## Questions to answer
**a.** Using the passage on despotism, answer these short questions.
(i) Since what year had the "peculiarly effective reconciliation of competing powers" emerged?
(ii) Who claims that "the extremes of liberty border on despotism"?
(iii) What does Richter take Robespierre's famous declaration to indicate?
**b.** In one to three sentences, explain why, according to the passage on despotism, the common view of a natural process distinguishes uses of "despotism" from "tyranny".

## Source extract

◆ ◆ ◆

Governmental process. We have already seen that Montesquieu’s conceptual disarticulation persists with remarkable force, even into a later historical period and a separate language tradition. The English rendering of De L’Esprit des Lois resonates with the efforts of eighteenth-century British political theorists to articulate the exceptionalism of the peculiarly effective reconciliation of competing powers that had emerged since 1688: ‘Democracy therefore has two excesses to avoid, the spirit of inequality which leads to aristocracy or monarchy; and the spirit of extreme equality, which leads to despotic power, as the latter is completed by conquest.’37 The trick they had discovered was to conceptualize despotism as a form of government both in a structural sense, and also as a dynamic process.

On this common view, a natural process emerges whereby, say, despotism inevitably leads to democracy; once again, this distinguishes uses of ‘despotism’ from ‘tyranny’ since the latter was commonly thought of as a state in which one might find oneself with little chance of being extracted from it. Its temporality was effectively steady state. This should not be understood to indicate that the processual aspect of despotism always led in the same direction, in fact the processes set in motion could be mutually exclusive. They could for example, support optimistic or even utopian agendas: ‘liberty has often sprung from despotism’.38 So too they could be mobilized for more conservative projects: ‘England should dread that attachment to liberty which produces such excesses, and consider that if not checked they will soon rise to anarchy and possibly end in despotism’; ‘this very Cromwell originally sowed all the seeds of his future despotism in the fertile but disguised hot-bed of Equality’.39 These and many other examples confirm Richter’s claim that despotism might be used in a ‘bewildering’ variety of often-contradictory contexts, but they also betray a recognizable mode of thinking in which government is conceptualized with respect to its evolution or change over time: a necessarily unfixed or emergent form of social and political organization, a process.

Affinity of despotism and liberty. The above examples already provide evidence for the ways in which despotism and liberty intersect in complex ways. This might involve simple contradiction, affinity-through-opposition (licentiousness is to liberty as despotism is to government), or process (liberty grows out of despotism, or vice-versa). Taken together, such common formulations pave the way for a more extreme conceptual articulation: that liberty or equality is (or can be) despotism (or vice versa). When the newly-minted American John Brooks claims, for example, that ‘the extremes of liberty border on despotism’, he is not suggesting that one extreme is like another, or produces its opposite; rather, the two terms ‘liberty’ and ‘despotism’ share a substantive essence.40 As above, it is important to state that such formulations are politically agnostic: they can be recruited to serve conservative or revolutionary agendas. We find countless examples of the former: ‘such governments according to Polybius terminate in despotism not from the abuse of royalty or aristocracy but from the licence of democracy it seems that the people can no longer be intrusted safely with the exercise of power’.41

Yet this counter-intuitive affinity between liberty and despotism can also serve very different ends. Richter reminds us of Robespierre’s famous declaration that ‘the government of the revolution is the despotism of liberty against tyranny’, which he takes to indicate the ‘whiting out’ of meaning.42 By polemically treating despotism as a political good, Richter claims, Robespierre unwittingly contributes to its general fuzziness. As we have seen above, the phrase certainly is used in a variety of ways, which encompass the structural and the dynamic, the positive and the pejorative. Yet in light of that broader cultural sampling, it is striking just how much Robespierre retains a common form of thinking: ‘the despotism of liberty’ is expressly governmental, and contrasts explicitly with an ill (‘tyranny’) that can be directly opposed. When Robespierre equated these two concepts, it was in part because the conceptual fusion was culturally available to him.

◆ ◆ ◆

## Source data
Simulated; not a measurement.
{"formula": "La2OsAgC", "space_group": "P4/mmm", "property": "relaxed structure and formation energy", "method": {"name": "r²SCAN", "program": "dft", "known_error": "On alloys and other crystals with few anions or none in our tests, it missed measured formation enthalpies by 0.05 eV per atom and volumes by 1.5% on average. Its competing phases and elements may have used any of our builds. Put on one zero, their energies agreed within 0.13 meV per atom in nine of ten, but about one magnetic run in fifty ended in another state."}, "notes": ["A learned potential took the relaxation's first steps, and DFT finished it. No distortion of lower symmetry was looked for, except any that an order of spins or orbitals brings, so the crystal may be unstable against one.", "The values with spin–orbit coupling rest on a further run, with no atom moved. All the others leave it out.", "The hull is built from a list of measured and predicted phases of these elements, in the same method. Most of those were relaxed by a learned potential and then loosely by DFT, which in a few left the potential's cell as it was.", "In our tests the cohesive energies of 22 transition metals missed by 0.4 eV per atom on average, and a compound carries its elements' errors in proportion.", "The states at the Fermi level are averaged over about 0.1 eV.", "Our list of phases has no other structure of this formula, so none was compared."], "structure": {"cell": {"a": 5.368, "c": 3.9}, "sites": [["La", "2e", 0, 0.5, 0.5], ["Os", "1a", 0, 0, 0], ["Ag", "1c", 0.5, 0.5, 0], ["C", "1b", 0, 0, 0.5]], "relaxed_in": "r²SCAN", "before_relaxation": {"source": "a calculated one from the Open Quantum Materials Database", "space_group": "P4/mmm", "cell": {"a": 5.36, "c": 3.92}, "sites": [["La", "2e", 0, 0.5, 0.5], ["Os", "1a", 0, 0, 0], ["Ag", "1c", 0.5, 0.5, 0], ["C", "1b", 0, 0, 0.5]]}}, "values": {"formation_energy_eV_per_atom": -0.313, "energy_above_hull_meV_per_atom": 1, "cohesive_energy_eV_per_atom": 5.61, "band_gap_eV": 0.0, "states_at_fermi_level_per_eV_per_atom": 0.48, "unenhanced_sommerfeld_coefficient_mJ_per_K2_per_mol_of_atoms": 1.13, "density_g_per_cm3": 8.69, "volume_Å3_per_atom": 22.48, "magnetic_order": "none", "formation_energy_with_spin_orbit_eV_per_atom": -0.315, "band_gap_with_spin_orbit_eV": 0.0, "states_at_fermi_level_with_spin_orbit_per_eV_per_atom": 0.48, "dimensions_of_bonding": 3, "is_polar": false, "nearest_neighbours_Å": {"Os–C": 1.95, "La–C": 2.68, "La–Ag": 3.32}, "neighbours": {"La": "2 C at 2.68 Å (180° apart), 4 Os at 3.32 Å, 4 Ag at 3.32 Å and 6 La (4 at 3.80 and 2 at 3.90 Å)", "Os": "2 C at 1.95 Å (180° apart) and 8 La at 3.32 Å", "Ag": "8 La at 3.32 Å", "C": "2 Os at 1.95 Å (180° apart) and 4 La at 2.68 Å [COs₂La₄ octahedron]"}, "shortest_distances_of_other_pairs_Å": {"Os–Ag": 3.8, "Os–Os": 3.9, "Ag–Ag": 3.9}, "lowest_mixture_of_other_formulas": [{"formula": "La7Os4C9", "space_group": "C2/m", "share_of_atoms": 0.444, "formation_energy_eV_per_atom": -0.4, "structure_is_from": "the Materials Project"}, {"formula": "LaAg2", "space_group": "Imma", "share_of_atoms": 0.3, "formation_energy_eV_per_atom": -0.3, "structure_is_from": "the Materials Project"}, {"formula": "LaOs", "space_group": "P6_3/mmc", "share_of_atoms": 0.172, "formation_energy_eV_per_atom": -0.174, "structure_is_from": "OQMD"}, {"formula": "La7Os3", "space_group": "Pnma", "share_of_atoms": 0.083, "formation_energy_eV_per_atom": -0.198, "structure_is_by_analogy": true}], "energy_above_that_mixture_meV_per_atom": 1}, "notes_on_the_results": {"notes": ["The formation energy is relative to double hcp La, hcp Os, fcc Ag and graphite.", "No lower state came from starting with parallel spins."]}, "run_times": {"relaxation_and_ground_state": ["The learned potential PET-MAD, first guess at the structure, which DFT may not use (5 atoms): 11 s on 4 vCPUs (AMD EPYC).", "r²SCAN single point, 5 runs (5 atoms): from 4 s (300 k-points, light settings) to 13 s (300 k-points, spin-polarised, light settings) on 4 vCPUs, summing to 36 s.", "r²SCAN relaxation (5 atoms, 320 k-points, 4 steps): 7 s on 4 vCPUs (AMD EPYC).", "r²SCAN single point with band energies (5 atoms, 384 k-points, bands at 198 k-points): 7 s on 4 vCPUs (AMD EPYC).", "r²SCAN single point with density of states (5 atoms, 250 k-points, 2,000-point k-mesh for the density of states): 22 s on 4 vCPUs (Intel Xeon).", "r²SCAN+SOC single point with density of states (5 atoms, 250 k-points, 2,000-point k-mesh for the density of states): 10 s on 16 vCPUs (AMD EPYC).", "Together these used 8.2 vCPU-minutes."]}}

◆ ◆ ◆

## Activity answers
**a.**
(i) 1688
(ii) John Brooks
(iii) The "whiting out" of meaning

**b.** On the common view, despotism is part of a natural process whereby, say, it inevitably leads to democracy. Tyranny, by contrast, was commonly thought of as a state in which one might find oneself with little chance of being extracted from it, so its temporality was effectively steady state.